■ Exercise: Take the line that contains "Ti5TaAl2C4 & P-3m1" in the data below and each line after it, through the last, and repeat them unchanged.

■ Records for the exercise:
LiSr2PdH5 in Pmmm by r²SCAN => E$_{form}$ -0.57 eV per atom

DFT results

crystal & space group & system & method & remark & result & lab value \\
\hline
AlAu₂Zn & P4/mmm & - & optB86b-vdW & doubtful: it includes the strain energy of another functional's geometry & formation energy -0.26 eV/atom & - \\
ZnTi₂N MAX phase & - & +2.4% strain along the [1-100] axis, no transverse cell relaxation & MACE-MPA-0 (machine-learned potential) & - & energy relative to the unstrained structure 5.811 meV atom⁻¹; tension-positive uniaxial stress 5.709 GPa & - \\
wurtzite BAs & P6₃mc & - & PET-MAD-S 1.6 (machine-learned potential) & - & volume per atom 13.7 A^3/atom & BAs (F-43m): volume 13.63 Å³/atom (diffraction) \\
YRhNiB2C & I-4m2 & - & SevenNet-l3i5 (machine-learned potential) & - & volume per atom 11.7 A^3/atom & - \\
ZrSi2 & P6/mmm & - & GGA-PBEsol & - & calculated energy band gap 0.00 eV & ZrSi2 (phase not stated): band gap 0 eV (metallic, no gap) \\
B₂NP & I-42d & uniaxial strain ε = +1% along [100] & vdW-DF-cx & - & energy relative to the unstrained structure 1.177 meV atom⁻¹; tension-positive uniaxial stress 4.364 GPa & - \\
CdSrAsI & R-3m & +1% isotropic strain within the (0001) plane & rVV10 & - & energy relative to the unstrained structure 1.302 meV atom⁻¹; mean in-plane stress σ∥ (positive = tensile) 0.620 GPa & - \\
ZnIrFeHf & F-43m & lattice fixed to that of TiFeIrZn & GGA-PBEsol & - & minimum optical phonon frequency ω_min at the Γ point (imaginary modes negative) 190.6 cm⁻¹ & - \\
IrRu₃Sc₂ & R-3m & - & GGA-PBEsol & - & formation energy -0.44 eV/atom & - \\
ZnYNS & R-3m & - & r²SCAN & doubtful: it includes the strain energy of another functional's geometry & formation energy -1.06 eV/atom & - \\
Ti5TaAl2C4 & P-3m1 & - & GGA-PBEsol & - & formation energy -0.83 eV/atom & - \\
ZrScY₂P₄ & P2/m & - & rev-vdW-DF2 & - & D(E) averaged from about 0.2 eV below to about 0.2 eV above EF 0.230 states/eV per atom & - \\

■ Result of the exercise:
Ti5TaAl2C4 & P-3m1 & - & GGA-PBEsol & - & formation energy -0.83 eV/atom & - \\
ZrScY₂P₄ & P2/m & - & rev-vdW-DF2 & - & D(E) averaged from about 0.2 eV below to about 0.2 eV above EF 0.230 states/eV per atom & - \\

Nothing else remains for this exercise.